I’ve always enjoyed Picks & Pans, the short, saucy reviews in Rolling Stone, Entertainment Weekly, and other smart magazines.
So why not have my own Picks & Pans section? This is it, people! I don’t have any pans today, because I’m not out to murder books. And, face it, I have good taste. There are no bad books on my shelves.
Bask in the recommendations!

Golden Age Bibliomysteries, edited by Otto Penzler. This anthology of short stories and novellas is a bookworm’s recreational drug. There are stolen manuscripts, murders at the public library, and other crimes of bibliomania. In Anthony Boucher’s “QL 696.CN,” a librarian with ‘the soul of a cataloguer” is murdered while typing a seemingly innocuous list of books. In Lawrence G. Blochman’s “Death Walks in Marble Halls,” the librarian Phil Manning rushes to the scene of the murder of H. H. Dorwin, a library trustee; he is determined to protect his innocent friend, Betty Vale, a ballet dancer and possible suspect who had an appointment to meet Dorwin at the library. There is e a ven story by Lilian de Torres featuring Boswell and Samuel Johnson as detectives.

Something Happened Yesterday, by Beryl Bainbridge. Many of us read Beryl Bainbridge’s novels, but did you know she was a columnist for the Evening Standard in the late eighties and nineties? Something Happened Yesterday, a charming collection of her columns, is a hodgepodge of witty, sometimes poignant, slices-of-life. She writes about her exhilaration when she is persuaded to be the fortune-teller at the annual neighborhood carnival (her hunches are so spot-on that she oversteps boundaries); she gently satirizes a university literary festival (an old woman wants help with a story that so far is three sentences long); and is horrified when her neighbor’s builder knocks down the party wall at the end of her garden (the council told her to pull herself together and she regrets “wasting several months agonizing over [the] wall.” ) This collection is perfect for reading on the bus or when you sneak out for a smoke at your mother-in-law’s Sunday brunch. I’m not a smoker, but Beryl was. Cheers!

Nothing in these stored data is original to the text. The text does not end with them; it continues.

Simulation summary

With r2SCAN+rVV10 with independent particles and HSE06's gap, we obtain for ordered AgI0.75Br0.25 (space group Pm-3m) (gap: HSE06, wavelength: 589, thickness: 500) an ion-clamped dielectric constant within the independent-particle approximation (IPA) of 6.04.
With r2SCAN meta-GGA, we obtain for Ti2NH2 (space group P-3m1) a mean atomic volume of 8.0 Å3/atom.
Calculations on Mg2OsH6 (space group R-3) (gap: HSE06, wavelength: 532, thickness: 500) with an independent-particle absorption spectrum with spin-orbit coupling (PBE, with HSE06's shift) yield a theoretical energy of the absorption threshold above the fundamental gap, including spin–orbit interaction of 0.43 eV, a difference in optical absorption threshold between polarizations including spin-orbit interaction of 0.03 eV, an optical absorption coefficient at 532 nm including spin-orbit coupling of 0.00 per μm, a maximum theoretical photovoltaic efficiency of a 500 nm thick absorber layer including spin-orbit coupling of 0.0 %, a n(532 nm) with SOC of 2.31 and a SOC-included refractive-index anisotropy Δn at 532 nm of 0.000.
Calculations on LuPdZn (space group Pnma) with r2SCAN+rVV10, for the best-conducting or the mean polarisation (remark: above a zero of ε1 at 8.88 eV that is too damped to count) yield a lowest plasmon resonance energy (max-conductivity or avg. polarization) of 13.57 eV.
Calculations on SrCuSeF (space group P4/nmm) with r2SCAN+rVV10 yield a density ρ of 5.80 g/cm3, an energy above the convex hull of competing phases of -23 meV per atom and a cohesive energy of 4.70 eV per atom.
Calculations on ZnIn2S4 (space group P21/m) with r2SCAN meta-GGA yield a theoretical Kane energy EP of the lowest direct interband transition of 2.40 eV and a theoretical optical absorption edge minus bandgap of 0.20 eV.
With r2SCAN+rVV10, we obtain for Rb3TaS4 (space group Pnma) a density ρ of 3.73 g/cm3, an energy above the convex hull of competing phases of -209 meV per atom and a cohesive energy of 4.39 eV per atom.
With r2SCAN meta-GGA, we obtain for CsAlF4 (space group I41/a) a magnetization M of 0.00 μB per atom.
With HSE06 hybrid DFT, we obtain for ZnInGaO4 (space group R3m) a theoretical bandgap energy of 3.01 eV. Experimentally, ZnInGaO4 (R-3m) has a band gap of 3.27 eV (powder, optical gap).
Calculations on Li5TlB4 (space group P-3m1) with r2SCAN meta-GGA yield a mean atomic volume of 13.8 Å3/atom.
Calculations on PdSeO4 (space group C2/c) with r2SCAN+rVV10 yield an E_f of -0.57 eV per atom.
With vdW-DF-cx, we obtain for Mo2CClF (space group P3m1) an E_f of -0.82 eV per atom.
With r2SCAN meta-GGA, we obtain for MgPd4In2Si (space group P4/mmm) a density ρ of 9.24 g/cm3, an energy above the convex hull of competing phases of 74 meV per atom, a cohesive energy of 4.03 eV per atom and a N(EF) of 0.32 per eV per atom.
Calculations on YMgCd2 (space group Fm-3m) with r2SCAN meta-GGA yield a phonon-limited resistivity at 300 K along the most conductive direction (r2SCAN) of 11.03 micro-ohm cm, a r2SCAN electrical resistivity anisotropy ratio (max/min) of 1, a ρph(77 K) from Ziman's formula with r2SCAN of 2.16 micro-ohm cm, a phonon-limited temperature coefficient of resistivity α (r2SCAN, 300 K) of 0.349 % per K, an electron transport lifetime τtr at 300 K (Drude model, r2SCAN) of 15.3 fs and a ħω_p (r²SCAN) of 5.38 eV.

Julie Schumacher’s The English Experience. In this witty academic satire, James Fitger, chair of the English department at Payne University, is bullied by the Provost into escorting a group of students to England in January for the “Experience: Abroad” program. The students are a varied bunch: Wyatt Franklin packed only shorts and flip flops because he thought he’d signed up to go to the Cayman Islands; identical twins Andromeda and Cassiopeia Wagner-Hall are witty art students who hand in multi-media projects in lieu of essays; Felicity Babinec has never been away from her cat Mrs. Gray ; and on the first day the students finish their itinerary early and send him texts saying they are tired of the British Museum (they’ve been there 55 minutes ) and would he pay for two or three cabs for them? But the group bonds with Fitger when he rebels against a tour guide.